Exclusive Album Review Of Little Simz: No Thank You
Despite the pressure of following up her previous critically acclaimed album “S.I.M.B.I”, Simz proves that you can catch lightning in a bottle twice with her latest project, No Thank You.
Although Little Simz has always been an exciting name in the UK Rap scene, the world, myself included to be honest, didn’t fully realise the extent of her talent until her fourth album, Sometimes I Might Be Introvert (abbreviated by fans as SIMBI). Simz’ jazz inspired production and nostalgic 2000’s aura, not only shone a light on herself but on the rest of the UK’s underrated artists.
The young London rapper went on to win a Brit Award, A MOBO Award, and a Mercury Prize, defining herself as one of the UK’s best musical talents and one of, if not “the” best female rapper in the industry right now. Now in 2022, it seems like Simz left herself with no other choice than to produce another magnum opus, and with No Thank You, she’s done exactly that.
Despite the album being deeply centered on Simz’ insecurities and anxiety, she’s as confident and as sharp as she was on SIMBI. Her lyrics are so intricately penned and relatable that you often forget that she’s rhyming. Simz articulates the worries of her career and her newly found international fame with a great range on this album. She often switches from inspiring maturity to relatable vulnerability all in the same song and still makes it sound like a banger and not a TED talk.
On a deeper look at her lyrics, Simz tackles some incredibly difficult personal topics, one of which being the death of her longtime friend, Harry Uzoka. “Harry listenin’ from Heaven on repeat. He was backin’ it when nobody believed”, she sings on Angel. She also expresses her defiance and disdain for how the music industry is running, saying: “I refuse to be on a slave ship. Give me my masters and lower your wages.”. Considering the awards, she’s won and the acclaim she’s received, it would be easy for Simz to take her money and say nothing, however, her strength of character remains unshakeable and even makes the album better.
In terms of beat selection, this album also flourishes greatly in its production. Whereas SIMBI has a more laid-back, mellow ambiance, No Thank You’s highs are often found in songs like Broken, Heart On Fire, and Silhouette, where ensembles of gospel choirs and orchestras lift Simz’ artistry to even greater heights. A standout moment for me was the sudden beat switch on No Merci, Simz channels the styles of Lauryn Hill and Common in both her nostalgic beat selection and incredible rapping ability. For me, it wins the best song of the album.
No Thank You closes just as well as it starts, and everything in between is purely unskippable.
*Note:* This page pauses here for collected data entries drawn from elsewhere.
Simulation summary

MgTi3N4 (I4/mmm), (100) surface by RPBE → E_ads(C) from RPBE 3.81 eV
trigonal Hf2TiN3(01-12) surface (P-3m1) by r2SCAN → γ_surf 1.59 J/m^2
tetragonal bismuth copper oxysulfide (P4/nmm) by an optimally tuned hybrid (PBE-based) → optimally tuned short-range exact-exchange fraction 24.4 %, Wannier spread Ω of the orbital used for tuning 0.72 Å²
tetragonal Ca5Pd2Sb(001) surface (I4/mcm) by RPBE (remark: on the Sb side of (001), S next to Ca, H to Ca and Sb) → dissociation barrier of adsorbed H2S (RPBE) 0.20 eV, RPBE transition-state energy for H2S dissociation -0.166 eV, dissociative chemisorption energy of H2S with fragments on neighbouring sites at the RPBE level -0.55 eV
rhombohedral Mg3Rh2Cd3 (R3m) by r2SCAN → magnetization M 0.00 μ_B/atom
β1-Cu3Al (Fm-3m), (110) surface by the study of adsorption in HSE06 (starting from r²SCAN's structures) → HSE06-calculated hydrogen adsorption energy ΔE_H -0.186 eV
orthorhombic Mg2AsN3 (Cmc21) by derived from HSE06, and from the study of self-trapping (r²SCAN, with the carrier's self-interaction removed), with any spin-orbit correction → computed separation of the self-trapped hole level from the CBM (any SOC correction included in the gap) 3.26 eV
β-gallia (C2/m) by r²SCAN+rVV10 → mass density 5.98 g/cm³, energy above the convex hull of competing phases -358 meV per atom, atomisation energy per atom 5.07 eV/atom; vs experimental value: density = 5.88 g/cm³ (β, X-ray density), cohesive energy = 4.94 eV per atom (heats of formation)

First-principles data

## Mg2Ir3Zn3(0 1 0) surface (space group Amm2), 17.8 Å thick layer
SCAN+rVV10 results
mean density of states in a window of roughly ±0.2 eV centred on EF: 0.527 states/eV per atom

## Ni5Cu4(0 0 1) surface (space group I4/mmm), 3.5 Å thick layer
r²SCAN results
mean density of states in a window of roughly ±0.2 eV centred on EF: 0.871 states/eV per atom
degree of spin polarisation around EF: -66.43 %
maximum local spin moment: 0.832 Bohr magnetons

## MnIr4(0 0 1) surface (space group I4/m), 5.7 Å thick layer
BLYP results
remark: not the ground state
mean density of states in a window of roughly ±0.2 eV centred on EF: 1.339 states/eV per atom
degree of spin polarisation around EF: 11.78 %
maximum local spin moment: 3.697 Bohr magnetons

## Y2Rh3Si(10-10) surface (space group P63/mmc), 4.7 Å thick layer
optB88-vdW results
mean density of states in a window of roughly ±0.2 eV centred on EF: 0.935 states/eV per atom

Calculated properties

InGaSb2 in Pmc21, (010) surface, 7.7 Å film; HSE; calculated minimum direct band gap: 1.202 eV [experimental value: bulk Ga0.5In0.5Sb (alloy, F-43m): band gap 0.34 eV]
monoclinic WMoS2Te2 in P2/m, 2D sheet, 2 layers thick; r²SCAN+D3(BJ); electron affinity (EA): 4.88 eV
tetragonal rubidium calcium chloride in P4/mbm; HSE; cell parameter a: 7.497 Å; unit-cell parameter c: 5.473 Å; calculated density: 2.504 g/cc; average nearest-neighbor distance: 2.862 Å; minimum distance between any two atoms: 2.725 Å
Ti4In, (010) film, about 8 Å thick ({001} on the underlying tetragonal axes); HSE12 (remark: doubtful: the cells may be in different spin or electronic states, so their differences needn't come from the stated change); average DOS within approximately ±0.2 eV of the Fermi level: 0.775 states/eV per atom
tetragonal cobalt distannide (CoSn2) in No. 140, Na-on-Co substitution, 1 in every 8 substituted; revTPSS; average DOS within approximately ±0.4 eV of the Fermi level: 0.575 states/eV per atom
Zr6GaBi2 in P-62m, neutral Zr vacancy (12-fold site), 27-atom cell; r²SCAN; average DOS within approximately ±0.4 eV of the Fermi level: 0.676 states/eV per atom
tetragonal lithium uranium nitride (LiUN2) in I41/amd, (001) surface plane, 5.5 Å thick; GGA-PBEsol; magnetization M: 0.25 μ_B/atom
(110)-oriented tetragonal Ti2Nb2CN3 surface in P4mm, 8.7 Å thick; N12; average DOS within approximately ±0.2 eV of the Fermi level: 0.452 states/eV per atom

Calculated properties

Formula, Space group, Method, Remark, Result
RhTe5, "Cmmm, orthorhombic", r2SCAN+rVV10, elastically unstable, crystal density 7.08 g/cc
Er2Rh3Si, "R-3m, rhombohedral", r2SCAN, -, real dielectric function ε1(633 nm) -0.80; imaginary permittivity ε″ at 633 nm 23
Fr3Zn2F8, R-3m, HSE06, -, theoretical single-spin-channel band gap 7.39 eV
Pt4Ag3, Cm, r2SCAN, -, reflectance (λ = 450 nm) 61 %; reflectance (λ = 550 nm) 66 %; reflectance (λ = 633 nm) 68 %; reflectance (λ = 650 nm) 68 %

According to optB88-vdW, CsCl-type VRu (uniaxial ε_[111] = +4.5%, ε_⊥ = 0) has a calculated band gap of 0.00 eV. Experiment gives unstrained VRu (CsCl type, Pm-3m) a band gap of 0 eV (a metal, no gap).
According to r²SCAN, La2PtCu [Amm2] (-3.6% biaxial strain in the (100) plane) has a calculated band gap of 0.00 eV.
According to GW (G0W0 from HSE06), HgIn2Se2Te2 [C2] has a calculated smallest direct gap of 1.454 eV.
According to HSE, In2Ga3BAs6 [Pmm2] has a calculated smallest direct gap of 0.722 eV and a hole mass (harmonic mean over directions) of 0.137 m_e.
At the WC level, CsZnAs [P63/mmc] shows a formation energy of -0.42 eV/atom.
According to r2SCAN+SOC, SnCSi [Imm2] (+2.4% biaxial strain in the (001) plane) has a density of states within about 0.2 eV of the Fermi level of 0.141 states/eV per atom, an energy relative to the unstrained cell of 10.73 meV/atom and a mean in-plane stress, positive in tension of 4.096 GPa.
According to GGA-PBEsol, CuAgZnGeS4 [I-4] has a lowest optical phonon at the zone centre (negative if imaginary) of 57.68 cm⁻¹.
At the GFN1-xTB (tight binding) level, SnSi7 [Cm] (-0.8% biaxial strain in the (001) plane) shows an energy relative to the unstrained cell of 1.306 meV/atom and a mean in-plane stress, positive in tension of -1.145 GPa.
At the r²SCAN level, AlCoRuNi [Pmmm] (remark: doubtful) shows a lowest optical phonon at the zone centre (negative if imaginary) of 151.3 cm⁻¹.
At the HSE level, Na3LuBr6 [R3] (in the unit cell of Na3LuCl6) (remark: without LO-TO splitting) shows a highest zone-center phonon frequency of 220 cm-1.
At the TM level, Rb5NaS2Te [P4/mmm] shows a formation energy of -0.97 eV/atom.
According to SCAN, omega-phase titanium has a volume of 17.0 Å³/atom. Measurements on Ti (P63/mmc) find a volume of 17.66 Å³/atom (diffraction).
According to vdW-DF3-opt2, Cs2NaIrCl6 [Fm-3m] (+1.6% axial strain in the [110] direction) has an energy relative to the unstrained cell of 0.715 meV/atom and a uniaxial stress, positive in tension of 0.551 GPa.
At the LDA level, zirconium chloride (ZrCl4) [I-42m] (at 8 gigapascals) shows a calculated band gap of 3.20 eV.
According to PET-OMat-S (machine-learned potential), Ca2RhCuN [P4/mmm] has a lowest optical phonon at the zone centre (negative if imaginary) of 45.10 cm⁻¹.
According to GGA-PBEsol, WZrO4 [Imm2] (on the lattice of WMoO4) has a lowest optical phonon at the zone centre (negative if imaginary) of -158.6 cm⁻¹.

DFT results

Compound; Symmetry; System; Functional; Remark; Result
Cd3Ni; Pm-3m; -; r²SCAN; -; "lattice constant a 4.131 Å; density 9.328 g/cm³; mean distance to the nearest neighbour 2.921 Å; shortest distance between two atoms 2.921 Å"
FeLa2LiO6; R-3; barium substitutional on lanthanum (BaLa), site fraction 1/8; r²SCAN; not the ground state; "lattice constant a 5.458 Å; lattice constant c 13.17 Å; mean distance from the doped site to its 9 nearest neighbours 2.749 Å; change in volume per atom 1.011 %"
Ge3N4O3Y2; -; (100)-oriented film, ≈8-Å-thick layer, indices in the ordered crystal's lattice basis; GGA-PBEsol; -; "lattice constant a 5.053 Å; lattice constant b 7.824 Å; mean distance to the nearest neighbour 1.833 Å; height between the outermost atoms 6.686 Å"
chalcopyrite CuInTe2; -; antimony substitutional on copper (SbCu), site fraction 1/8; r²SCAN; doubtful: the k-mesh, or the interpolation on it, may be too coarse; "lattice constant a 6.377 Å; lattice constant c 12.52 Å"
Co6GeNb4Si; P-6m2; -; r²SCAN; -; "lattice constant a 4.836 Å; lattice constant c 15.10 Å; density 8.972 g/cm³; mean distance to the nearest neighbour 2.471 Å; mean distance from Si to its 6 nearest neighbours 2.340 Å"
CoRu2Sc3; C2/m; molybdenum substitutional on ruthenium (MoRu), site fraction 1/8; r²SCAN; -; "lattice constant a 4.499 Å; lattice constant b 13.45 Å; lattice constant c 3.209 Å; mean distance from the doped site to its 8 nearest neighbours 2.803 Å; change in volume per atom 2.042 %"
As6GaIn6P; Imm2; magnesium substitutional on indium (MgIn) (site 4 of 6), site fraction 1/12; r²SCAN; -; "lattice constant a 4.231 Å; lattice constant b 4.225 Å; lattice constant c 42.45 Å; mean distance from the doped site to its 4 nearest neighbours 2.598 Å; change in volume per atom -0.512 %"
1T-PtTe2; -; lead substitutional on platinum (PbPt), site fraction 1/9; r²SCAN; -; "lattice constant a 4.068 Å; lattice constant c 5.716 Å; mean distance from the doped site to its 6 nearest neighbours 2.984 Å; change in volume per atom 4.427 %"
Al2RhRu3Ti2; Pmm2; iron substitutional on ruthenium (FeRu) (next to 2 Al, 2 Rh, 4 Ru and 6 Ti), site fraction 1/12; r²SCAN; -; "lattice constant a 3.034 Å; lattice constant b 4.258 Å; lattice constant c 8.518 Å; mean distance from the doped site to its 14 nearest neighbours 2.777 Å; change in volume per atom -0.704 %"
S3TeZn4; R3m; -; HSE; -; "lattice constant a 3.965 Å; lattice constant c 38.92 Å; density 4.563 g/cm³; mean distance to the nearest neighbour 2.378 Å; shortest distance between two atoms 2.328 Å"
Cd2HgS3; Cm; phosphorus substitutional on sulfur (PS) (site 2 of 6), site fraction 1/18; r²SCAN; -; "lattice constant a 15.42 Å; lattice constant b 4.160 Å; lattice constant c 9.929 Å; mean distance from the doped site to its 4 nearest neighbours 2.483 Å; change in volume per atom -0.055 %"
MnV15; Cmmm; tungsten substitutional on vanadium (W_V) (site 1 of 7), site fraction 1/30; r²SCAN; -; "lattice constant a 5.942 Å; lattice constant b 8.399 Å; lattice constant c 8.406 Å; mean distance from the doped site to its 8 nearest neighbours 2.615 Å; change in volume per atom 0.638 %"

A (111) slab of damiaoite (In₂Pt) (t_film = 7.3 Å) was studied in PBEsol (remark: doubtful), where its density of states within about 0.2 eV of the Fermi level equals 0.567 states/eV per atom.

On first listen this album had already planted itself in my “Albums of the Year” list and after a few more listens, it will have probably cemented itself into my top 5. It’s safe to say Simz has struck gold again, but let’s be honest, was there any doubt?
Score/Excellent: Despite what her album title may suggest, we should definitely be thanking Simz for such a great piece of work. How Simz has managed to create such a cohesive, inspiring project in a mere year’s span is almost as amazing as the album itself. Thought-provoking, intelligent, and important, Little Simz is excellent.
[I rank albums on a scale of: Poor, Mediocre, Good, Excellent, and Outstanding.]